The Chicago-based Muslim clergyman, addressing a news conference a block from the United Nations building, defended his “brother leader Khadafy’’ and praised his leadership of the North African country for more than four decades.
Farrakhan also encouraged Khadafy to resist pressure that he step aside.
“What has Moammar Khadafy done to deserve what this united coalition of demons is putting on him?’’ Farrakhan said to murmurs of approval from his supporters. “They say he has lost the moral right [to rule] because he has killed his own people. But you have never proved that charge. Check the record.’’
A Libyan diplomat who was among more than a dozen based at the United Nations who disavowed Khadafy’s government earlier this year took issue with Farrakhan’s characterization of the leader as blameless. He said Libyan forces had indeed killed unarmed protesters.

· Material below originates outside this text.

Simulation summary

DFT-r2SCAN predicts that Zr10Si7 (space group P-31m) has a maximum ρλ over the transport axes of 46.2 ×10⁻¹⁶ Ω m². DFT-r2SCAN predicts that tetragonal Sc₆RuCu (space group I4/mmm, No. 139) has a maximum ρλ over the transport axes of 58.5 ×10⁻¹⁶ Ω m². DFT-r2SCAN gives monoclinic Eu₅Pd₂ (space group C2/c, No. 15) a maximum ρλ over the transport axes of 51.4 ×10⁻¹⁶ Ω m² and a transport spin polarisation of -29 %. DFT-r2SCAN gives tetragonal SrMg₆Ag₂ (space group P4/mmm, No. 123) a maximum ρλ over the transport axes of 18.0 ×10⁻¹⁶ Ω m². DFT-r2SCAN gives monoclinic FeCuZn₄ (space group C2/m, No. 12) a maximum ρλ over the transport axes of 15.4 ×10⁻¹⁶ Ω m². DFT-r2SCAN gives monoclinic Cu₃AsSe₂S₂ (space group C2, No. 5) a maximum ρλ over the transport axes of 112 ×10⁻¹⁶ Ω m². DFT-r2SCAN gives tetragonal La₂NiGa₇ (space group P4mm, No. 99) a maximum ρλ over the transport axes of 68.1 ×10⁻¹⁶ Ω m². DFT-r2SCAN predicts that tetragonal TaIr₄Al₅ (space group P4/mmm, No. 123) has a maximum ρλ over the transport axes of 26.5 ×10⁻¹⁶ Ω m². DFT-r2SCAN gives CrRhAs2 (space group Pmn21) a maximum ρλ over the transport axes of 27.5 ×10⁻¹⁶ Ω m² and a transport spin polarisation of -12 %. DFT-r2SCAN predicts that rhombohedral BaMgPdGa (space group R3m, No. 160) has a maximum ρλ over the transport axes of 39.4 ×10⁻¹⁶ Ω m². DFT-r2SCAN gives orthorhombic V₆WMo₂ (space group Fmmm, No. 69) a maximum ρλ over the transport axes of 6.99 ×10⁻¹⁶ Ω m². DFT-r2SCAN gives hexagonal CoGe (space group P6₃/mmc, No. 194) a maximum ρλ over the transport axes of 13.3 ×10⁻¹⁶ Ω m². DFT-r2SCAN gives monoclinic La₃IrGa (space group C2/m, No. 12) a maximum ρλ over the transport axes of 33.0 ×10⁻¹⁶ Ω m² and a transport spin polarisation of 1 %. r2SCAN+rVV10 gives Y3ZrBi5 (space group P63/mcm) a maximum ρλ over the transport axes of 53.8 ×10⁻¹⁶ Ω m². DFT-r2SCAN gives tetragonal TaNi₁₄Cu (space group P4/mmm, No. 123) a maximum ρλ over the transport axes of 13.6 ×10⁻¹⁶ Ω m² and a transport spin polarisation of 39 %. r2SCAN+rVV10 gives tetragonal NaLa₄Se₅ (space group I4/m, No. 87) a maximum ρλ over the transport axes of 29.2 ×10⁻¹⁶ Ω m². DFT-r2SCAN gives tetragonal LaMnAgGe₂ (space group I4̄m2, No. 119) a maximum ρλ over the transport axes of 27.1 ×10⁻¹⁶ Ω m² and a transport spin polarisation of 42 %. DFT-r2SCAN gives tetragonal Ca₅AgAu₄ (space group P4/mmm, No. 123) a maximum ρλ over the transport axes of 10.1 ×10⁻¹⁶ Ω m². DFT-r2SCAN gives tetragonal Ca₅Ag₄Sn (space group P4/mmm, No. 123) a maximum ρλ over the transport axes of 28.1 ×10⁻¹⁶ Ω m². DFT-r2SCAN predicts that hexagonal Nb₄AlC₂S (space group P6̄m2, No. 187) has a maximum ρλ over the transport axes of 87.6 ×10⁻¹⁶ Ω m². DFT-r2SCAN gives Sc2Cr2Ge2C (space group C2/m) a maximum ρλ over the transport axes of 61.6 ×10⁻¹⁶ Ω m². DFT-r2SCAN gives hexagonal CeCrGe₃ (space group P6₃/mmc, No. 194) a maximum ρλ over the transport axes of 94.9 ×10⁻¹⁶ Ω m². r2SCAN+rVV10 predicts that monoclinic MnAuTe₂ (space group P2₁/m, No. 11) has a maximum ρλ over the transport axes of 963 ×10⁻¹⁶ Ω m². DFT-r2SCAN gives rhombohedral CaGe₃ (space group R3̄m, No. 166) a maximum ρλ over the transport axes of 20.9 ×10⁻¹⁶ Ω m².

“He didn’t talk about how Khadafy’s forces were shooting at the people,’’ said Dia A. Alhutmany, a second secretary who still works at the Libyan mission, but now on the rebels’ side. “He made Khadafy out to be an angel,’’ added Alhutmany, who attended the news conference.
The Security Council on March 17 voted, 10-0 with five abstentions, to approve the creation of a no-fly zone over Libya and authorize “all necessary measures,’’ a phrase commonly associated with force, “to protect civilians and civil-populated areas under threat of attack.’’
Swept up by political changes across the Arab world, Libya’s protesters took up arms when their chants for change were answered by government gunfire.